For Elvire, it is her second time at the Casablanca book fair. She was there in 2006,  with Tiny Kraan. The fair was big then, but it is even bigger now. Some 40 countries are present, (unequally) divided over 277 stands. Mohamed, Elvire and I arrive half an hour before opening time and fear the worst when we see the people that have already queued up for an entrance ticket (10 dirham, less than 1 euro). But in no time at all, we find ourselves inside, ably facilitated by fast and friendly personnel.

We go our separate ways at the entrance to the enormous hall: Mohamed will concentrate on publications in Arabic, Elvire and I will focus on French and English. We will only buy books published in Morocco and other African countries since French and other European materials are generally easily available to us anyway. But we have to pay attention: a book published in Morocco may have originally been published in France – something that is not always mentioned. There is no Wi-Fi at the fair, but we carry some lists of what our library already has, and at a few places in the hall there are tablets with internet connection for general use.  

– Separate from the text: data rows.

| Crystal | Case | Method | Remark | C_Q(¹⁷O) [MHz] |
|---|---|---|---|---|
| reduced-density amorphous InGaZnO<sub>4</sub> (ρ = 5.53 g cm⁻³) | O atom (bonded to 1 Ga and 2 Zn; 2.51 Å from the defect) at interstitial H (charge -1; as H on metal; nearest metals Zn at 1.8 Å, In at 1.9 Å, Zn at 2.5 Å, Ga at 2.8 Å and In at 3.1 Å) | LAK on r²SCAN geometries | such values missed their lab check; a learned potential made the glass; usually not the lowest form at this charge | 4.79 |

DFT results

CoPtCu₃ (Cm) was studied in PBEsol+DMFT, where its computed electronic band gap equals 0.00 eV.
a (0001)-oriented Ir surface (P6₃/mmc) (6.6-Å-thick slab) was studied in r²SCAN+SOC, where its computed electronic band gap equals 0.00 eV. In experiments on bulk Ir (phase not stated), the band gap is 0 eV (metallic, no gap).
First-principles data

Formula; System; Method; Remark; Result
V_O near the Al2O3/GaAs(001) interface (Ga-terminated GaAs); 1.1 Å into the amorphous Al2O3 from interface 1, the upper cation-terminated (001) face of GaAs against Al2O3, total charge +1, reaction: H in the O vacancy → the vacancy + H on a nearby anion; r2SCAN; "one path at one site in one model; only H's modes are counted; not checked against measurements"; "zero-point vibrational energy (ZPVE) correction to the forward barrier height, with H -0.066 eV; zero-point energy contribution to the forward reaction barrier for deuterium -0.046 eV; ΔZPE‡_rev (H) -0.182 eV; zero-point vibrational energy correction to the reverse activation barrier, deuterium isotope -0.129 eV; zero-point energy correction to the reaction energy, with hydrogen 0.117 eV; ΔZPE of reaction for D 0.083 eV"
Nb(110) with 0.8 F per nm² on its terrace; etch step *NbF + *F → NbF2(g) (the Nb is an adatom, and takes F from the terrace), 1.23 nm² cell; RPBE//r²SCAN+rVV10; not checked against measurements; ΔE_rxn (to adsorbed products) -0.50 eV
OH-terminated amorphous SiO2 (4.1 OH nm⁻²); "reaction O-H* + HfCp(NMe2)3 → O-Hf(C5H5)(NMe2)2* + HNMe2 (HfCp(NMe2)3 = (cyclopentadienyl)tris(dimethylamido)hafnium) at a full inhibitor layer of pivalic acid (bound by tBuCOOH + OH* → C5H9O2* + H2O; 2.8 per nm²), 1.45 nm² periodic slab, gas held at 10 Pa"; transition-state theory on r²SCAN+rVV10; "not checked against measurements; a spectator ligand has slipped on or left its metal; one patch of a glass that a learned potential made; the slab has a lower form; with estimated vibrations"; "log10(net TOF / s⁻¹) at 150 °C, without competing reactions -13.7; log10(net TOF / s⁻¹) at 250 °C, without competing reactions -12.3; log10(net TOF / s⁻¹) at 350 °C, without competing reactions -11.3"
wet-etch step in which aqueous OH⁻ cleaves the Ge-H bond of the Ge cluster model Ge(GeH3)2F-H; microsolvated by 3 extra waters, 1 mol/L etchant, associative route; ωB97M-V/C-PCM//B3LYP-D4; "this method missed its lab check; rough, as its top isn't a saddle; ωB97M-V's barriers for Ge and SiGe are far above those from measured etch rates"; "overall free-energy barrier ΔG‡ (25 °C, largest climb from the reactants or any earlier minimum) 105.3 kJ/mol; log₁₀(k_TST/s⁻¹) per bond (25 °C, [etchant] = 1 M) -5.6"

The majority of what the fair has on offer is in Arabic (an estimated 80%, much of which is about Islam) but there is enough in French for us. During our three days at the fair we find interesting materials at the stands of many different organizations, including the universities of Casablanca, Agadir, Tetouan and Rabat (in particular its Institute of African Studies and its Centre of Saharan Studies) and various research institutes, such as the Institut Royal pour la Recherche sur l’Histoire du Maroc (IRHM); the Institut Royal de la Culture Amazighe (IRCAM); and the Fondation du Roi Abdul-Aziz Al Saoud pour les Études Islamiques et les Sciences Humaines. Organizations such as the Ligue des Écrivains Femmes du Maroc offer interesting materials, as do Moroccan publishing houses such as Le fennec, Marsam, La croisée des chemins and Afrique Orient, to name but a few.

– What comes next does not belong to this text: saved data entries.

First-principles data

compound; space group; theory; result
Cd4Hg3Se2Te5; P1, #1; rev-vdW-DF2; computed energy gap between occupied and unoccupied states 0.065 eV
Mg4SnSiO8; P3m1, #156; evGW@r2SCAN; "computed widest DOS gap near the Fermi level E_F 6.405 eV; computed energy gap between occupied and unoccupied states 6.405 eV"
titanium tin sulfide TiSn3S8; P3m1, #156; r2SCAN+D3(BJ); "a 3.603 Å; unit-cell edge length c 23.68 Å"
Y3BiC6N12; R3; hybrid DFT (HSE06); "ρ 3.257 g/cc; average nearest-neighbor distance 1.428 Å; a 6.531 Å; unit-cell edge length c 29.65 Å; average distance from Y to its 6 nearest neighbors 2.359 Å; average distance from Bi to its 6 nearest neighbors 2.442 Å"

We also buy books at the stands hosted by organizations from Tunisia (particularly strong on works about the Arab Spring), Algeria and Mauritania. Egypt, however, only has Arabic on offer, and, not surprisingly, Libya is absent from the fair. Our purchases will be a much-needed boost for our library’s North Africa collection, which is necessary. Although it has been the African Studies Centre library’s policy to collect on all of Africa, in practice the North has received a little less attention than the rest of Africa. It is, however, very clear that an understanding of developments such as the rise of Boko Haram in Nigeria and the turmoil in Mali of recent years needs to be informed by an understanding of events in the North. And a few days in the streets of Casablanca and Rabat make it clear that migration from sub-Saharan countries is not something to be overlooked. Africa, of course, includes its North – though from the book fair alone, one might have a different impression. Searching for Sub-Saharan publishers we find only Senegal, Ivory Coast and Gabon, grouped together on the floor plan in one stand named ‘Africa’. And the publishers tell us that the Moroccan public – present in large numbers particularly on Saturday and Sunday – has little interest in them.

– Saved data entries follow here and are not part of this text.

Calculated properties

According to r2SCAN+rVV10//rev-vdW-DF2, CH3C(CH2)OH(a) → CH3C(CH)OH(a) + H(a) on the Cu(111) facet (remark: not checked against measurements) has a ΔE_r (each adsorbed species calculated separately) of 0.31 eV.

According to DFT-r2SCAN, an O atom (bonded to 3 Ga; 3.00 Å from the defect) at an O vacancy holding one H (charge +1; as H on metal; the missing O was bonded to 1 In and 2 Ga; nearest metals Ga at 1.9 Å, Ga at 2.0 Å, In at 2.3 Å, In at 3.3 Å and Ga at 3.5 Å) in amorphous In-Ga oxide (In:Ga = 1:2) (remark: such values missed their lab check; a learned potential made the glass) has a ¹⁷O QCC (C_Q) of 6.56 MHz and a η (EFG) of 0.19.

According to scalar-relativistic r2SCAN, the Na + Ba system (two neutral atoms in free space) (lowest-energy state found, μ > 0 for Ba(δ+) polarity) has a dipole moment with the atoms 1.8 Å apart of 2.44 D, a dipole moment with the atoms 2 Å apart of 2.16 D, a dipole moment with the atoms 2.2 Å apart of 1.85 D, a dipole moment with the atoms 2.4 Å apart of 1.56 D, a dipole moment with the atoms 2.6 Å apart of 1.34 D and a dipole moment with the atoms 2.8 Å apart of 1.20 D.

According to HISS, N_O in amorphous In-Ga-Zn-O (In:Ga:Zn = 1:3:2) (O site originally coordinated by two Ga (1.86, 1.89 Å) and one In (2.19 Å), Fermi level at the CBM, referenced to ½N2 and ½O2) (remark: a learned potential made the glass; not checked against measurements, and a related check on crystals missed; one site in one model; includes a lasting rearrangement of the glass) has a formation energy of the defect in the +1 charge state of 6.57 eV.

According to B2GP-PLYP-D3(BJ)//ωB97X-D3(BJ), the gas-phase dissociative electron attachment e⁻ + WCp(CO)(NO) → WCp(NO)⁻ + CO (remark: not checked against measurements; a ground state's spin is unsure; spin-contaminated) has an E_th (thermochemical, 0 K) of 1.76 eV.

At the PBEsol (partly with r2SCAN force constants) + T-matrix and Boltzmann transport level, a substitutional La impurity at the Si site in 3C-SiC in F-43m (charge state q = 0, spin S = 1/2, defect density 1×10²⁰ cm⁻³) (remark: the same calculation in r2SCAN missed its lab check; leaves out scattering by the defect's spin or reorientation; from a small supercell, whose images affect the defect strongly; sensitive to a small gap between the defect's levels) shows an average phonon-defect scattering rate at 2 THz due to the mass difference only of 1.7 ns⁻¹, an average phonon-defect scattering rate at 3 THz due to the mass difference only of 16 ns⁻¹, an average phonon-defect scattering rate at 4 THz due to the mass difference only of 190 ns⁻¹, an average phonon-defect scattering rate at 6 THz due to the mass difference only of 170 ns⁻¹, an average phonon-defect scattering rate at 8 THz due to the mass difference only of 70 ns⁻¹ and an average phonon-defect scattering rate at 12 THz due to the mass difference only of 65 ns⁻¹.

At the HSE06 (relaxed in HSE06) level, interstitial F in amorphous In-Ga oxide (In:Ga = 3:1) (at a site where it rests at charge -1 as a fluoride ion, with F bonded to Ga at 2.02 Å, In at 2.22 Å, Ga at 2.33 Å, Fermi level at the conduction band minimum, against ½F2) (remark: a learned potential made the glass; not checked against measurements; one site in one model) shows a formation energy of the defect in the -1 charge state of -2.20 eV.

At the r2SCAN-D4 on a saddle from the learned potential OrbMol-v2 level, the gas-phase ligand exchange Zn(C2H5)2 + Al(CH3)3 → Zn(C2H5)(CH3) + Al(C2H5)(CH3)2 (remark: not checked against measurements; DFT didn't confirm this saddle) shows an electronic energy of the singlet transition state relative to the separated reactants of -59.1 kJ mol⁻¹.

At the RPA@r2SCAN on r2SCAN+rVV10 geometries level, wurtzite AlN (stress-free, uniform polarization reversal through the layered hexagonal structure) (remark: not checked against measurements) shows a switching barrier E_b of 243.0 meV per formula unit.

According to r2SCAN+rVV10, P42/nmc tetragonal Hf0.5Zr0.5O2, Ga on 6.25% of cation sites, compensating O vacancies on 1.56% of O sites (in-plane lattice fixed to the polar phase's (111) plane at -1% biaxial strain, most stable orientation of this phase, one Hf15Zr15Ga2O63 special quasirandom structure) (remark: the tetragonal cell is distorted, and is tetragonal only on average) has a density (ρ) of 8.121 g/cc and an effective polar phonon frequency of 231 cm⁻¹.

According to DFT-r2SCAN, hydrogen interstitial (H_i) in amorphous Ga-Zn oxide with Ga:Zn = 5:1 (S1 (174-atom structural model)) (remark: a learned potential made the glass; the activation energy is too high, to judge by measurements) has an effective long-range hopping barrier with the deepest site as energy zero, charge +1 of 1.36 eV.

At the ωB97M-V//PBE0-D3(BJ) level, the gas-phase reaction SiH3(NEt2) + H2O → SiH2(NEt2)(OH) + H2 shows a ΔH_rxn at 298 K of -97.8 kJ mol⁻¹, a reaction Gibbs energy, Δ_rG, at T = 298 K and p = 1 bar of -88 kJ mol⁻¹, a reaction Gibbs energy, Δ_rG, at T = 500 K and p = 1 bar of -81 kJ mol⁻¹ and a reaction Gibbs energy, Δ_rG, at T = 700 K and p = 1 bar of -76 kJ mol⁻¹.

According to HISS, near-interfacial V_O defect containing 2 added H atoms, a-Al2O3 on a-InGaZn4O7 (6.4 Å into the a-InGaZn4O7 from interface 1) (remark: one site in one model; a metastable level in HSE06; the glass itself may hold the carrier; the passivant doesn't stay bonded at the defect; includes a wider rearrangement of the stack; the same calculation in HSE06 missed its lab check) has a (+4/+3) charge transition level above the VBM of amorphous InGaZn4O7 of 3.20 eV.

At the TASK level, a vacant oxygen site near the boundary between amorphous Al2O3 and the (-201) face of β-phase Ga2O3 (a-Al2O3 side, 2.6 Å from interface 2, site with 3 Al nearest neighbors) (remark: one site in one model; a metastable level in HSE06; the same calculation in HSE06 missed its lab check) shows a thermodynamic transition level ε(+1/0) relative to the β-Ga2O3 VBM of 3.00 eV.

At the r2SCAN+rVV10 level, EtCOOH adsorbed on amorphous SiO2 with 4.1 OH per nm² (molecular adsorption, coverage 0.69 nm⁻²) (remark: one small patch, and a learned potential made the glass; the surface is metastable, as it has a lower form) shows a d_min(H···O) for O-H···O hydrogen bonds donated by the surface of 1.72 Å, a largest change in carbon-oxygen bond length on adsorption of -0.024 Å and a largest change in oxygen-hydrogen bond length on adsorption of 0.012 Å.

According to RPBE//rev-vdW-DF2, BH2N(C(CH3)(NCH3))(CH3) on Ru(10-15) (remark: the same calculation in rev-vdW-DF2 missed its lab check on binding energies) has a harmonic Gibbs free energy of adsorption at 10 Pa and 200 °C of -0.03 eV, a harmonic Gibbs free energy of adsorption at 10 Pa and 300 °C of 0.30 eV and a harmonic Gibbs free energy of adsorption at 10 Pa and 400 °C of 0.62 eV.

At the scalar-relativistic r2SCAN level, an isolated pair of neutral Sb and Hf atoms (lowest electronic state found, spin-unrestricted) shows a twice the total spin projection (2S_z) at 2 Å of 1, a twice the total spin projection (2S_z) at 2.2 Å of 1 and a twice the total spin projection (2S_z) at 2.4 Å of 1.

At the DFT-HSE06 level, interstitial Al in alpha-Al2O3 in R-3c (charge -2, spin 1/2, about C3 symmetry, nucleus: Al with 3 O at 1.81 Å and 1 Al at 2.25 Å, 4.67 Å from the atom with the most spin) (remark: the state is in doubt; the isotropic part lacks core polarization) shows a smallest-magnitude principal value of the ²⁷Al hyperfine tensor of 14.0 MHz, a principal ²⁷Al hyperfine coupling of second-largest magnitude of 14.0 MHz and a largest-magnitude principal value of the ²⁷Al hyperfine tensor of 17.6 MHz.

According to DFT-HSE06, Si at an interstitial site in bixbyite In2O3 (at the energy minimum of the migration path) (remark: not checked against measurements) has a charge-state +4 relaxation volume, Fermi level pinned to the valence band edge of 26.2 Å³ and a relaxation volume ΔV_rel of the +4 charge state, Fermi energy at the conduction band edge of 49.9 Å³.

According to TASK on r2SCAN geometries, InGaZnO4:Tl (R3m) at a doping concentration of 7.7×10²⁰ cm⁻³ (6.25% of In replaced) (Ga and Zn on separate crystal planes, periodically arranged neutral dopants, cell fixed to the undoped r2SCAN one, spin-orbit interaction omitted) (remark: the same calculation in HSE06 missed its lab check) has a calculated dopant-induced band-gap change ΔE_g between host-derived band edges of -0.141 eV.

At the DFT-r2SCAN level, an interstitial O2 molecule in a-InGaZnO of composition In:Ga:Zn = 4:2:3 (void-adjacent site where it sits as triplet O2 in charge state 0, one O not bonded to any metal, the other bonded to In at 2.59 Å) (remark: a learned potential made the glass; not checked against measurements, and a related check on crystals missed; one site in one model; includes a lasting rearrangement of the glass) shows a (0/-) CTL below the CBM of 0.58 eV and a (-/2-) CTL below the CBM of 0.32 eV.

At the optB88-vdW//rev-vdW-DF2 level, C2H2* dissociation to 2 CH* on Ir(111) pre-covered with 16.5 Si atoms/nm² (1.03 nm² surface supercell) (remark: the same calculation in rev-vdW-DF2 missed its lab check on clean surfaces' barriers; the layer has a lower arrangement that the search missed; the surface itself rearranges; the layer is metastable; the clean surface's value is doubtful) shows a transition-state energy relative to that on the clean surface, both referenced to the gas phase of 0.81 eV.

According to HSE06 on r2SCAN geometries, Ga-doped 4H-SiC (P6₃mc, 1.3×10²¹ cm⁻³, 2.78% of C sites substituted) (ordered array of neutral impurities on hexagonal (h) sites, 4 nearest-neighbor Si, pure host's r2SCAN lattice, local symmetry 3m, spin-orbit coupling neglected) (remark: not checked against measurements; another form is close in energy, and other methods may prefer it; the valence band edge is ill-defined) has a calculated mean energy of the third-lowest minority-spin impurity band in the gap (above the valence band edge) of 1.82 eV, a calculated bottom of the third-lowest minority-spin impurity band in the gap (above the valence band edge) of 1.75 eV, a calculated top of the third-lowest minority-spin impurity band in the gap (above the valence band edge) of 2.06 eV, a filling of the third-lowest minority-spin impurity band in the gap of 25 %, a share on Ga of the third-lowest minority-spin impurity band in the gap of 31 % and a share on Ga's neighbors of the third-lowest minority-spin impurity band in the gap of 26 %.

At the r2SCAN+rVV10 level, the reaction HfCp(NMe2)3 → C11H22HfN3* + H* (by C-H scission; HfCp(NMe2)3 = (cyclopentadienyl)tris(dimethylamido)hafnium) at a full inhibitor layer of 1-hexyne (bound by BuCCH → C6H9* + ½ H2; 5.4 per nm²), less one molecule per cell, on bare W(110) surface (1.48 nm² surface unit cell) (remark: an unconfirmed saddle) shows a reacting C-H distance at the transition state of 1.80 Å, a reacting H-W distance at the transition state of 1.94 Å and a reacting C-W distance at the transition state of 3.60 Å.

Time flies and before we know it we are enjoying lunch in Rabat with Léon Buskens and Paolo De Mas, former director of NIMAR, who is teaching a course there. A waiter comes running to close the window next to our table when, out of the blue, hail stones pour down from the sky. After visiting the souk and a number of good bookshops where we make our last purchases, the three of us head back to Casablanca, and the next morning to Amsterdam; over 400 books – half of them for the University Library, half of them for us – follow hot on our heels.